Fear damage to ties with India after Hollande’s remarks: France on Rafale row

French President Francois Hollande with Prime Minister Narendra Modi. (File Photo: AFP)


The French government said on Sunday that it feared damage to its relations with India after former president Francois Hollande stirred controversy about the Rafale fighter jet deal with India.

Hollande, who left office in May last year, said on Friday during a trip to India that French jet manufacturer Dassault Aviation had been given no choice about its local partner in a 2016 deal with the Indian administration.
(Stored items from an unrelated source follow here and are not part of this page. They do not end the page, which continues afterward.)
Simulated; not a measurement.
{"formula": "Na3ScSb2Se6", "space_group": "C2/m", "property": "band gap", "method": {"name": "HSE06, without phonons or spin–orbit coupling, but for the values that name the coupling", "program": "dft", "known_error": "In our tests on 150 semiconductors to which it gave 1 to 4 eV, HSE06 missed the measured gap by 0.3 eV on average, and was up to about 1 eV too narrow in ionic ones."}, "notes": ["HSE06's band edges were sought on its k-mesh, at points where the ground state's bands lie at or near their edges, and where its own levels pointed to a narrower gap. So a place that symmetry doesn't fix is usually taken from those bands, and is only rough.", "The change that spin–orbit coupling makes to the gap is from HSE06 made self-consistent with it.", "In our tests on 16 gaps under 4 eV, HSE06 with the coupling was 0.2 eV narrower than measured on average, and it can be 1 eV narrower in an ionic crystal.", "Coordinates of k are in the reciprocal axes of the conventional cell."], "values": {"band_gap_eV": 1.71, "gap_type": "indirect", "valence_top_at": "zone-boundary point k = (0, 1, 0)", "conduction_bottom_at": "near k = (0, 0, 0.25)", "least_direct_gap_eV": 2.01, "least_direct_gap_at": "near k = (0.06, 0, 0.24)", "band_gap_with_spin_orbit_eV": 1.64, "least_direct_gap_with_spin_orbit_eV": 1.94}, "structure": {"cell": {"a": 7.031, "b": 12.184, "c": 7.247, "beta": 108.91}, "sites": [["Na", "2a", 0, 0, 0], ["Na", "4g", 0, 0.3262, 0], ["Sc", "2d", 0, 0.5, 0.5], ["Sb", "4h", 0, 0.1655, 0.5], ["Se", "4i", 0.2571, 0, 0.7303], ["Se", "8j", 0.2361, 0.3402, 0.7286]], "relaxed_in": "r²SCAN+rVV10", "starting_structure": "a calculated one from the Alexandria database"}, "ground_state": {"method": "r²SCAN+rVV10", "program": "dft", "energy_above_hull_meV_per_atom": 16, "band_gap_eV": 1.46, "band_gap_with_spin_orbit_eV": 1.39, "magnetic_order": "none"}, "run_times": {"this_property": ["HSE06 single point with band energies, 2 runs (12 atoms): 21 s (4×4×4 k-mesh, bands at 2 k-points) and 23 s (18 k-points, bands at 3 k-points) on 16 vCPUs.", "HSE06+SOC single point with band energies (12 atoms, 18 k-points, bands at 3 k-points): 1.8 min on 32 vCPUs (Intel Xeon).", "Together these used 68 vCPU-minutes."]}}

{"part": "F", "count": 1, "distances_Å": {"Hf–F": 1.989}, "Hirshfeld_charge_e": -0.35, "Hirshfeld_spin": 0.02}, {"part": "NHMe2", "count": 1, "distances_Å": {"Hf–N": 2.449}, "Hirshfeld_charge_e": 0.03, "Hirshfeld_spin": 0.14}], "angles_degrees": {"F–Hf–F": [90, 96, 97, 113, 166], "F–Hf–N": [73, 79, 87, 173]}, "zero_point_energy_eV": 2.789, "atoms_Å": "Hf 0.000 0.000 0.000; F 1.891 -0.485 -0.429; F 0.036 1.445 -1.408; F -0.797 -1.672 -0.642; F -1.669 0.775 0.756; C 0.272 2.939 1.481; N 1.182 1.922 0.952; C 2.310 1.643 1.840; H -0.496 3.159 0.729; H -0.236 2.535 2.370; H 0.807 3.869 1.758; H 1.526 2.229 0.046; H 2.903 2.556 2.054; H 2.949 0.880 1.375; H 1.926 1.233 2.785"}}], "run_times": ["ωB97X-D3(BJ) relaxations of a neutral species, with its vibrations, and its single points in four functionals and with spin–orbit coupling, and its ions at that structure, its Hartree–Fock orbitals and its dipole in small fields, in PySCF, 2 runs (14 to 15 atoms): 737 to 945 s each on 8 vCPUs (AMD EPYC).", "search over the ions' shapes, conformers and spins, with the learned potential OrbMol-v2, 4 runs (5 to 15 atoms): 17 to 67 s each on 4 vCPUs (AMD EPYC).", "ωB97X-D3(BJ) relaxations of a cation, with its vibrations, and its single points in four functionals and with spin–orbit coupling, in PySCF, 2 runs (14 to 15 atoms): 407 to 1,453 s each on 8 vCPUs (AMD EPYC, Intel Xeon).", "ωB97X-D3(BJ) relaxations of an anion, with its vibrations, and its single points in four functionals and with spin–orbit coupling, in PySCF, 2 runs (14 to 15 atoms): 1,097 to 1,483 s each on 8 vCPUs (AMD EPYC, Intel Xeon).", "search over shapes, conformers and spins, with the learned potential OrbMol-v2 (14 atoms): 45 s on 4 vCPUs (AMD EPYC).", "ωB97X-D3(BJ) relaxations of a neutral species, with its vibrations, and its single points in four functionals and with spin–orbit coupling, and its ions at that structure, its Hartree–Fock orbitals and its dipole in small fields, in PySCF, 3 runs (1 to 10 atoms): 14 to 573 s each on 4 vCPUs (AMD EPYC).", "ωB97X-D3(BJ) relaxations of a cation, with its vibrations, and its single points in four functionals and with spin–orbit coupling, in PySCF, 3 runs (1 to 10 atoms): 10 to 1,082 s each on 4 vCPUs (AMD EPYC).", "ωB97X-D3(BJ) relaxations of an anion, with its vibrations, and its single points in four functionals and with spin–orbit coupling, in PySCF, 2 runs (1 to 5 atoms): 13 to 763 s each on 4 vCPUs (AMD EPYC).", "ωB97X-D3(BJ) relaxations of an anion, in PySCF (10 atoms): 25 s on 4 vCPUs (AMD EPYC)."]}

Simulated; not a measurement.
{"formula": "La2Cu2SnGe", "space_group": "P-6m2", "property": "Mössbauer parameters", "of": {"nucleus": "119Sn"}, "method": {"name": "r²SCAN", "program": "dft", "known_error": "In our tests its isomer shifts missed 27 measured ones by 0.12 mm/s on average, and its splittings were typically a quarter off, and too large for tin(II)."}, "notes": ["The parameters are for atoms at rest. Velocities are for the γ ray of 23.87 keV. The splitting has the sign of eQVzz, for the excited level's tabulated quadrupole moment Q of −132 mb (Stone, IAEA, INDC(NDS)-0833, 2021).", "The isomer shift is against CaSnO₃ or SnO₂, from the density at the nucleus by a straight line that is fitted to the measured shifts of 27 sites. How well it ranks similar crystals hasn't been tested.", "Spin–orbit coupling is left out, which can move the gradients at and beside Sn. In our tests it moved some heavy elements' by next to nothing, and Bi's in Bi₂Se₃ by over half."], "structure": {"cell": {"a": 4.437, "c": 8.323}, "sites": [["La", "2g", 0, 0, 0.2397], ["Cu", "1c", "1/3", "2/3", 0], ["Cu", "1f", "2/3", "1/3", 0.5], ["Sn", "1d", "1/3", "2/3", 0.5], ["Ge", "1e", "2/3", "1/3", 0]], "relaxed_in": "r²SCAN", "starting_structure": "a calculated one from the Open Quantum Materials Database"}, "values": {"sites": {"Sn": {"isomer_shift_mm_per_s": 1.7, "quadrupole_splitting_mm_per_s": 0.11, "Vzz_1e21_V_per_m2": -1.38, "asymmetry": 0, "Vzz_axis": "along c"}}}, "ground_state": {"method": "r²SCAN", "program": "dft", "energy_above_hull_meV_per_atom": 18, "magnetic_order": "none"}, "notes_on_the_results": {"notes": ["By Löwdin's projections, Sn's valence shell holds 1.39 s and 3.45 p electrons, of which the p orbital along the axis of Vzz holds 1.19 electrons, and the two across it 1.13 each on average. These counts move charge from anions to cations, so they compare only between sites with like neighbours, and to about 0.03 electron. In our tests an imbalance of under 0.2 electron followed the gradient poorly. In a few test crystals an s electron was worth about +3.6 mm/s of shift, and a p electron −0.4."]}, "run_times": {"this_property": ["r²SCAN single point with electric field gradients (6 atoms, 3,610 k-points): 22 s on 16 vCPUs (AMD EPYC).", "r²SCAN single point with electric field gradients (6 atoms, 1,568 k-points): 42 s on 4 vCPUs (AMD EPYC).", "r²SCAN single point (6 atoms, 726 k-points): 25 s on 4 vCPUs (AMD EPYC).", "Together these used 10 vCPU-minutes."]}}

The Narendra Modi government agreed to buy 36 Rafale jets from Dassault, which announced afterward it was partnering for the project with billionaire Anil Ambani rather than India’s public defence conglomerate HAL.

Hollande’s announcement that Dassault “did not have a say in it” added fuel to claims from India’s opposition that the New Delhi government had intervened to help Ambani, who is a supporter of Modi and hails from the same state as him.

“I find these remarks made overseas, which concern important international relations between France and India, do not help anyone and above all do not help France,” junior foreign minister Jean-Baptiste Lemoyne said Sunday about Hollande.

“Because one is no longer in office, causing damage to a strategic partnership between India and France by making remarks that clearly cause controversy in India is really not appropriate,” he said in an interview on Radio J.

Hollande made the comments to defend himself from accusations of a conflict of interest because Ambani’s Reliance conglomerate had partially financed a film produced by his girlfriend, Julie Gayet, in 2016.

Hours after Hollande claimed that the Indian government suggested a particular private firm for Rafale offset contract, the French government issued a statement late Friday.

“The French government is in no manner involved in the choice of Indian industrial partners who have been, are being or will be selected by French companies,” the statement read.

Earlier on Sunday, the French journalist who had interviewed Hollande reiterated that Hollande told him he had no choice in the selection of Reliance Defence. Talking to Times Now, Antton Rouget said Hollande told him it was the Indian government that had proposed the name of Reliance.

The Congress has been accusing massive irregularities in the deal, alleging that the government was procuring each aircraft at a cost of over Rs 1,670 crore as against Rs 526 crore finalised by the UPA government when it was negotiating procurement of 126 Rafale jets.

Congress president Rahul Gandhi went on the offensive. He attacked Prime Minister Narendra Modi after the reports of French media and said that the PM Modi personally negotiated and changed the Rafale deal behind closed doors.

“An ex-president of France is calling him (the prime minister of India) a thief. It’s a question of the dignity of the office of the prime minister,” he told a news conference in New Delhi.